Moldova is a part of the area known as Bassarabia,
geographically delineated by the Prut River on the west, the Dniestr River on
the north and east, the Black Sea on the southeast, and the Kiliya (Chilia) arm
of the Danube delta on the south. The Moldovan principality was founded in 1359
and after unification of the Romanian principalities in 1601, it was integrated
in Great Romania. In 1812, as a result of Russian Ottoman war it was ceded to
Russia, where it remained until 1918. At that time, the whole of Bassarabia
joined back Romania, a move sanctioned by the 1920 Treaty of Paris. This
reintegration with Romania was never recognized by the Soviet Union, which in
1924 established the Moldovan Autonomous Soviet Socialist Republic (ASSR) on the
east bank of the Dniestr (in the componence of the Soviet Ukraine).
Bassarabia was among the territories assigned to the
Soviet Union under the terms of the secret Soviet German nonaggression pact of
1939. The Soviet Union forced Romania to cede Bassarabia in June 1940, and, in
August, assigned it to the Ukraine Moldovan ASSR to form a new Moldovan Soviet
Socialist Republic (MSSR).
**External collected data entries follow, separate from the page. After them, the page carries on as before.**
Lattice="10.7789 0 0 5.3894 9.3348 0 0 0 11.4805" pbc="T T T"
Sb 5.472 9.331 0.27
O 4.575 1.541 0.97
O 9.833 1.632 1.032
O 1.922 3.178 0.966
O 7.254 3.175 0.952
O 4.477 4.666 0.957
O 9.865 4.659 0.957
O 7.311 6.146 0.965
O 12.64 6.148 0.953
O 4.446 7.693 1.037
O 9.961 7.783 0.967
O 12.5 9.331 1.033
Cu 0.939 0.002 2.687
Cu 4.961 2.197 2.795
Cu 1.818 3.148 2.803
Cu 7.254 3.165 2.784
Cu 9.872 4.629 2.798
Cu 4.481 4.7 2.799
Cu 7.205 6.185 2.802
Cu 12.614 6.156 2.784
Cu 10.301 7.129 2.794
Cu 7.087 0.008 2.889
Cu 9.801 1.672 2.858
Cu 15.201 7.663 2.864
Bi 3.606 0.012 3.154
O 1.897 0.007 4.443
O 4.357 1.609 4.559
O 9.753 1.704 4.641
O 7.101 3.1 4.579
O 12.504 3.064 4.613
O 4.496 4.652 4.609
O 9.886 4.694 4.609
O 12.486 6.24 4.58
O 7.111 6.278 4.611
O 15.142 7.64 4.646
O 9.737 7.738 4.558
O 7.149 0.006 4.688
Mg 8.033 1.557 5.696
Mg 5.357 3.12 5.689
Mg 10.728 3.113 5.701
Bi 8.032 4.674 5.695
Bi 13.423 4.67 5.697
Mg 5.337 6.229 5.705
Mg 10.744 6.225 5.693
Mg 13.421 7.786 5.695
Mg 2.577 1.59 5.828
Mg 7.964 7.755 5.825
Bi 10.677 0.005 5.93
Bi 5.406 0.004 6.182
O 3.619 3.081 6.743
O 6.194 4.68 6.749
O 9.004 6.264 6.741
O 6.397 1.874 6.844
O 8.981 3.12 6.768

In the wake of Germany 's June 1941 attack on the
USSR, the Soviet Union once again lost the Bassarabia to Romania, but in 1944 it
was recaptured and the Moldovan SSR re-established. Re-incorporation into the
Soviet Union entailed rigorous russification, the imposition of the Cyrillic
alphabet, large scale immigration of Russians and Ukrainians as well as
isolation from Romania.
Moldova declared
its sovereignty on June 23, 1990. Following the failed August 1991 coup in
Moscow, Moldova declared its independence on August 27, 1991.